One of the more interesting aspects of the Mono project is that it
includes a Java virtual machine called ikvm.net (also available for
MS's .NET runtime) that implements a java virtual machine in pure CLR.
This of course doesn't seem to be terribly efficient, so ikvm can
translate whole java .jar files ahead of time to CLR byte-code.  The
upshot of all this is that you can mix java and C# code and classes as
needed.  For example you can write GTK# apps in Java (note that there
already is GTK bindings for Java, called Java-Gnome).  Or, when the GNU
Classpath project is completed, write Swing apps in C# (not sure why
you'd want to do that, but it is an example).  Currently applications as
complicated as eclipse can run under ikvm.  In short, ikvm can give a
java developer a direct pathway to Microsoft's .NET environment (uh oh I
just said a dirty word), but one that is much cleaner than Microsoft's
J# language.

As for running yet another VM, I say whatever tool helps get us quality
apps that have the features and security we need.  The VM's speed can
always be improved, and .NET (and Mono) already supports creating pre-
compiled, native binaries.  As to whether or not .NET holds promise
generally, I'm not sure.  I get the impression .NET is not working out
for Microsoft from the point of view of replacing the win32 API.

> 
> Besides.  C# has everything you always loved about Java and none of
> the stuff you always hated.  (I know, that's an exageration).

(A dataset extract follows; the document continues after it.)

According to r2SCAN (VASP, on a learned potential's structure, cutoff ev: 450, mesh ang: 32, semicore: True), a Σ13(134) grain boundary in rhodium with fluorine segregated to interstitial site 2 has a mean segregation energy ΔE_seg per point defect of -2.42 eV. At the r2SCAN level, a Σ7(123) grain boundary in Mo, second form, with C for its tight atom shows a mean segregation energy ΔE_seg per point defect of -2.96 eV and an excess volume ΔV/A of 0.321 Å. At the r2SCAN level, a Σ3(111) grain boundary in Cu, second form, with C in hole 1, in a 6-fold cell shows a mean segregation energy ΔE_seg per point defect of -0.301 eV, a γ_GB of -0.0585 J m-2, an excess volume ΔV/A of 0.116 Å and an area-specific resistance of 0.433 fΩ m². According to r2SCAN (CP2K, on a learned potential's structure, f shell: True, mesh ang: 36, transmission mesh ang: 200), Cu Σ5(310) GB + V_Cu (tight site) has an area-specific resistance of 0.163 fΩ m². According to r2SCAN (CP2K, on a learned potential's structure, mesh ang: 28, transmission mesh ang: 130), a Σ5(210) GB in Ir with interstitial B at site 1 has an area-specific resistance of 0.505 fΩ m². According to RPA (GPAW, k points: 16), an O adlayer on a monolayer Ni film on Cu(111) under an imposed strain of -1% has an oxygen adsorption energy (θ = 1/4 ML) of -2.16 eV. According to r2SCAN, B in a void of the film (site 1, with 1 Co and 3 Si as neighbours) at a contact of amorphous Co0.50Si0.50 on Si, sample 1 has a dopant-induced volume change of 3.81 Å^3, an energy change remaining after removal of the dopant of 0.0011 eV and a magnitude of the residual volume change ΔV_res after dopant removal of 0.38 Å^3. At the the mean of r2SCAN and BEEF-vdW level, oxygen on Ir(111) (remark: may be unconverged) shows a Δφ(θ = 1/4 ML) of 0.24 eV. According to r2SCAN (CP2K, on a learned potential's structure, mesh ang: 28, transmission mesh ang: 130), a Σ17(223) Cu GB (variant 2) with S_Cu at the site of large atomic volume has an area-specific resistance of 0.548 fΩ m². At the r2SCAN (VASP, relaxed, k points: 4) level, the P_Si defect coordinated to 1 Co and 4 Si at site 2 in plane 2 of Si/a-Co0.50Si0.50 junction sample 1 shows a bulk-to-site segregation energy of -0.78 eV, an electron SBH shift of -0.120 eV and a dopant-induced volume change of -2.20 Å^3. According to ωB97M-V (PySCF), the SiH2 + H3Si–OH insertion reaction has a dissociation energy of the complex back to reactants of 62.57 kJ mol⁻¹. According to r2SCAN (our DFT code, on VASP's structure, spin orbit: False), the Sn_Si defect coordinated to 2 Ti and 2 Si at site 2 in plane 1 of Si/a-Ti0.50Si0.50 junction sample 10 has a bulk-to-site segregation energy of -0.75 eV and an electron SBH shift of 0.002 eV. At the HSE06 (VASP, on relaxed structures, arrangements: 3, test path: True) level, Si diffusion at the SiO2/Si(111) interface via the O–Si⁴⁺–O path (model A, hop around site 16, ∠Si–O–Si = 139° and 152°) shows a migration energy of 2.35 eV. At the r2SCAN (VASP, unrelaxed) level, wide sample 9 of the Si/amorphous Ti0.50Si0.50 interface with Al in place of Si at site 5 of layer 1 (surrounded by 2 Ti and 3 Si) shows a bulk-to-site segregation energy of -1.05 eV and an electron SBH shift of 0.071 eV. According to PET-MAD (a learned potential), Σ9(114) Mo with S_Mo at the tight GB site has a mean segregation energy ΔE_seg per point defect of -2.24 eV, a γ_GB of 0.15 J m-2 and an excess volume ΔV/A of 0.596 Å. According to r2SCAN (our DFT code, on a learned potential's structure, coarse mesh), a Σ13(320) grain boundary in Ir with Cl for its roomy atom has a mean segregation energy ΔE_seg per point defect of -3.37 eV. According to HSE06+SOC, a-Ti0.33Si0.67/Si (contact sample 4, dopant: B_Si, plane 5, site 4, NN: 4 Si) has a bulk-to-site segregation energy of -0.18 eV and an electron SBH shift of 1.293 eV. According to r2SCAN (our DFT code, on VASP's structure), Sb for Si in plane 3 (site 2, with 2 Ge and 2 Si as neighbours) at a contact of amorphous Ti0.50(Si,Ge)0.50 on Si0.5Ge0.5, sample 12 has a bulk-to-site segregation energy of -0.83 eV and an electron SBH shift of -0.850 eV. According to r2SCAN (VASP, free layers: 2, k points: 12, layers: 4), an O adlayer on a monolayer Re film on Ir(111) under an imposed strain of +2% has an oxygen adsorption energy (θ = 1/4 ML) of -3.69 eV and a Δφ(θ = 1/4 ML) of -0.10 eV. According to r2SCAN (our DFT code, four layers), an O adlayer on a monolayer Ti film atop Ir on Pt(111) under an imposed strain of +0.6% has an oxygen adsorption energy (θ = 1/4 ML) of -7.02 eV. According to HSE06, H hopping along P(for O)-Si⁴⁺-O in amorphous SiO2, model B (around 40: Si-O-Si 129° and 131°) has an energy difference for the hop (final minus initial) of 1.84 eV. According to HSE06+SOC, B in a void on the film side of the a-Ti0.50(Si,Ge)0.50/Si0.5Ge0.5 interface (sample 3, site 3, coordinated by 3 Ti, 3 Ge and 1 Si) has a bulk-to-site segregation energy of -1.35 eV and an electron SBH shift of 0.112 eV. At the r2SCAN level, the a-Ti0.33Si0.67/Si interface (sample 4) with C in a cavity of the amorphous film (site 1, no adjacent atoms) shows a dopant-induced volume change of -4.27 Å^3, an energy change remaining after removal of the dopant of 0.00065 eV and a magnitude of the residual volume change ΔV_res after dopant removal of 0.14 Å^3. At the r2SCAN (VASP, relaxed, cutoff ev: 420, datasets: semicore) level, the As-doped a-Ti0.50Si0.50/Si contact (sample 6, dopant on Si site 11 in the film, coordination 5 Ti + 2 Si) shows a bulk-to-site segregation energy of -0.18 eV, an electron SBH shift of -0.001 eV and a dopant-induced volume change of 1.90 Å^3.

I've tried to love java over the years, but I've just never been able
to.  C# on the other hand appeals to me in a way that I can't find any
logical explanation for.

> 
> I'm kind of hoping Java will die off in the Desktop world.  I'm fine
> with it being used in the multi-tier enterprise application world, it
> does great there.

I just wish swing would die off.  I think Java could do fine on the
desktop if paired with native UI libraries like GTK or SWT.

Anyway.  It will be interesting to see what happens with all these
different languages and VMs.  Python is really piquing my interest these
days.  

> 
> > Furthermore there's the legal issues with Microsoft--even if they're FUD
> > they're still there, and I am somewhat doubtful of a large crowd getting
> > behind Mono in the near future.
> 
> Not at all likely that there will be legal problems: 
> http://gregdek.livejournal.com/4008.html
> 
> > I'm not anti-Mono by any stretch of the imagination, but it does make me
> > feel a little "turned off" as I said. (/me hopes not to start another
> > language flamewar ...)
> 
> Gosh, me too.  I probably shouldn't even send this... oh well "too late."